Market Summary - March 18, 2026
European shares, including the STOXX 600, have extended their recovery for a third consecutive day, buoyed by easing oil prices and a more optimistic market sentiment. The decline in oil prices is attributed to the resumption of crude exports from Iraq’s Kirkuk fields and a significant increase in US crude stocks.
Market Highlights
STOXX 600: The index rose by 0.5% to 605.59 points, marking its best performance in a month.
Energy vs. Finance: The energy sector (.SXEP) fell by 0.3%, ending an eight-day winning streak, while financial stocks (.SX7P) contributed positively to the market's overall performance.
Global Context
Global markets are experiencing a recovery as oil prices stabilize, despite ongoing geopolitical tensions, particularly between Israel and Iran. The Asian markets also showed strong performance, with Japan's Nikkei rising by 2.87% and the Topix increasing by 2.49%.

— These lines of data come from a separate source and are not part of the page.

# Neural-network predictions for known or invented materials (not first-principles results)

[ML-r²SCAN] Hf₄C₃ in Cmmm, No. 65: S-wave velocity V_S = 3.34 km s⁻¹
[ML-r²SCAN] CrOs₃C in Pm3̄m, No. 221: S-wave velocity V_S = 3.59 km s⁻¹
[ML-r²SCAN] Ti₅Pd₄P₄ in I4/m, No. 87: S-wave velocity V_S = 3.29 km s⁻¹
[ML-r²SCAN] LaCa₉Sc₂ in P4/mmm, No. 123: S-wave velocity V_S = 2.39 km s⁻¹
[ML-r²SCAN] Rb₄Al₄As₄Se₉O₉ in P2₁, No. 4: S-wave velocity V_S = 1.65 km s⁻¹
[ML-r2SCAN+U] Ti₂V(AsO₄)₃ in R3̄c, No. 167: S-wave velocity V_S = 3.79 km s⁻¹
[ML-r²SCAN] Zr₂TiSnC₂ in Pmm2, No. 25: S-wave velocity V_S = 3.89 km s⁻¹
[ML-r²SCAN] Gd4PdCu2Nb in R-3m: S-wave velocity V_S = 1.81 km s⁻¹
[ML-r²SCAN] Ho2MnCo9N4 in P6/mmm: S-wave velocity V_S = 3.15 km s⁻¹
[ML-r2SCAN+rVV10] RbRhUSe₃ in Cmcm, No. 63: S-wave velocity V_S = 1.66 km s⁻¹
[ML-r²SCAN] Mg₂Cu₃Au in P4mm, No. 99: S-wave velocity V_S = 1.95 km s⁻¹
[ML-r²SCAN] Al₁₈Si₂Sn₃Te₃As₁₂ in P1̄, No. 2: S-wave velocity V_S = 3.00 km s⁻¹
[ML-r2SCAN+rVV10] Ti₂PO₂ in R3̄m, No. 166: S-wave velocity V_S = 3.61 km s⁻¹
[ML-r²SCAN] Ho₃Os₄Si₁₃ in Pm3̄n, No. 223: S-wave velocity V_S = 3.39 km s⁻¹
[ML-r²SCAN] BaCaZn₂ in Amm2, No. 38: S-wave velocity V_S = 1.49 km s⁻¹
[ML-r²SCAN] Nb₁₁Ru in Immm, No. 71: S-wave velocity V_S = 2.09 km s⁻¹
[ML-r²SCAN] YHfCoZn in P4mm: S-wave velocity V_S = 2.50 km s⁻¹
[ML-r²SCAN] Sr₄Si₂Sb in I4̄2d, No. 122: S-wave velocity V_S = 2.38 km s⁻¹
[ML-r²SCAN] Li₂HSeSO₅F₃ in P2₁/c, No. 14: S-wave velocity V_S = 2.09 km s⁻¹
[ML-r²SCAN] La(HCO₂)₃ in R3m, No. 160: S-wave velocity V_S = 2.90 km s⁻¹
[ML-r²SCAN] SmMgPO in R3̄m, No. 166: S-wave velocity V_S = 3.46 km s⁻¹
[ML-r²SCAN] ScIr₄B₄ in P4₂/nmc, No. 137: S-wave velocity V_S = 2.61 km s⁻¹
[ML-r²SCAN] TaMnRh₂ in P4/mmm, No. 123: S-wave velocity V_S = 2.65 km s⁻¹
[ML-r2SCAN+U] Pb₂Ni(PO₄)₂ in P2₁/c, No. 14: S-wave velocity V_S = 2.30 km s⁻¹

Foreign Exchange Market Reaction
The US dollar has weakened for the third day, with the dollar index dropping to 99.51. This has allowed several currencies to gain value, including:
- Euro: $1.1543
- Japanese Yen: 158.64 per dollar
- Pound Sterling: $1.3368
- Australian Dollar: $0.7117
- New Zealand Dollar: $0.5868
In the cryptocurrency market, Bitcoin fell by 0.50% to $74,184.63, while Ethereum saw a slight increase of 0.04% to $2,329.46.
Commodities & Energy
Gold prices remained stable, with spot gold and US gold futures both seeing slight increases. Oil prices, however, retreated significantly, with Brent crude dropping by 1.46% to $101.91 and WTI falling by 2.86% to $93.46. This decline is largely due to the restart of crude exports from Iraq and a substantial rise in US crude stocks, which increased by over 6.5 million barrels.
Economic Data Releases
Today is relatively quiet on the European economic calendar, with the final release of the Euro Area CPI being the highlight. The focus will soon shift to the US session, where the Federal Reserve's meeting is anticipated to maintain interest rates steady, but with a potential adjustment in the "Dot Plot" projections to indicate no rate cuts for 2026.
Technical Analysis
The FTSE 100 index is currently in a consolidation phase, with immediate resistance at 10,476, which aligns with the 200-day moving average. A break above this level could target the psychological level of 10,536. Conversely, key support is seen at 10,350, with a significant level at 10,101 before reaching the psychological mark of 10,000.
Conclusion
As the market awaits the Federal Reserve's policy update, the interplay between oil prices and geopolitical developments will likely continue to influence market sentiment and currency valuations.